CFPB’s anti-arbitration rule subjects hundreds of millions of consumers to burdensome new regulations that will make business and consumer poorer – enriching only the lawyers who handle the litigation. The negative impact will be felt by all kinds of business – not just banks and other financial institutions. But trial lawyers – by the CFPB’s own estimation – will rake in average fees of more than $1 million per settled case even though consumers average a gain of only $32 in each case. The injustice of that is blatantly obvious.
This rule threatens to impose huge costs on the payment processing industry, including ATPC’s members many of which are either headquartered or have operations in Metro Atlanta’s “Transaction Alley.” The “Transaction Alley” industry cluster now represents more than 60 percent of all companies in the U.S. payments processing industry and process nearly 75 percent of the more than $7.4 trillion in electronic payments annually in the U.S. alone.

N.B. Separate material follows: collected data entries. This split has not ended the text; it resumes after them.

Neither calculated nor measured, every value below is a machine-learned model's estimate of what the named method would find. Some random noise has been added.

Evaluating the binding energy for a complex of H occupying one O site and Co at a site normally held by Ce at nearest-neighbour separation in CeO2 (remark: all defects neutral) with estimated HSE06 gives 0.27 eV.
Estimated r2SCAN interface segregation energy (lowest-energy interface site minus semiconductor bulk site) for interstitial Fe at the PtGe/Si(001) interface (remark: an idealized interface): about -1.5 eV.
Turning to interstitial Li at the interface that Si(110) forms with Pt2Si (ThH2 type) (remark: an idealized interface), the estimated r2SCAN best-site segregation energy amounts to -0.80 eV.
The minimum segregation energy (interface minus semiconductor interior, at the most favourable site) for the Re/Si(111) interface with the Ti interstitial (remark: an idealized interface), according to estimated r2SCAN, is about -1.4 eV.
If you need the segregation energy (dopant energy at the best interface site minus that inside the semiconductor) for one F atom in an interstitial position in the interfacial region of Tm/SiGe(001) (remark: an idealized interface), estimated r2SCAN gives about -3.1 eV.
In the estimated HSE06 description of SiGe containing Mg substituting for Si and Zn on the Ge sublattice as nearest neighbours, the complex binding energy (sum of the two neutral formation energies minus that of the neutral pair) is 1.02 eV.
The relaxed separation work (lower of the values for leaving the impurity on the film or on the substrate) that estimated r2SCAN assigns to Mo(110) deposited over 11.2 H atoms per square nanometre on A-type sesquioxide-type La2O3(0001) (remark: not checked against measurements) is 0.76 J/m².
Using estimated r2SCAN, we find that the energy of segregation (dopant at the optimal interface site minus dopant in the semiconductor) for Al occupying one Si site at the amorphous Al0.6Ti0.4O1.7/Si(001) interface (remark: an idealized interface; a learned potential made the glass) is -0.9 eV.
The separation energy per unit area (after relaxation, impurity kept on the side that minimizes the energy) obtained with estimated r2SCAN for CuPd(110)/La2SiO5(-101) (X1 oxyorthosilicate structure) with F at an areal density of 8.3 nm^-2 between film and substrate (remark: not checked against measurements) is 1.3 J/m2.
For the relaxed separation work of a film of RuAl(110) on aluminium diboride-type ScB2(10-11) with H at a coverage of 0.29 ML at the interface (remark: not checked against measurements), estimated r2SCAN yields 2.3 J/m2.
For an overlayer of Ta(110) on wurtzite-type BeO(11-20) with 0.94 ML of P at the buried interface (remark: this method failed a lab check: a work of adhesion's change between two substrates), the work of separation at the estimated r2SCAN+rVV10 level of theory is about 0.4 J/m2.
Entry for the first-neighbour pair formed by Nb at an interstitial site and one Ti atom in an interstitial position in GaN (P63mc): estimated HSE06 neutral-pair binding energy (positive when the pair is more stable than its separate neutral parts) = about 1.65 eV.
Estimated HSE06 sequential binding energy (energy with which the preformed neutral cluster holds one further neutral interstitial) for a vacancy whose nearest neighbours include three In in Ge after capturing an extra Na atom between lattice sites: 1.08 eV.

It is worth noting that the anti-arbitration rule – coming as it does, when the transition to a new Administration is not yet complete – violates the long-standing tradition of federal agencies refraining from major rule-making during such transition periods. Furthermore, the agency operates under a constitutional cloud, with the only two appellate judges to consider the question having found the Bureau’s structure unconstitutional.
ATPC urges Congress to take immediate action and overturn this overreaching rule.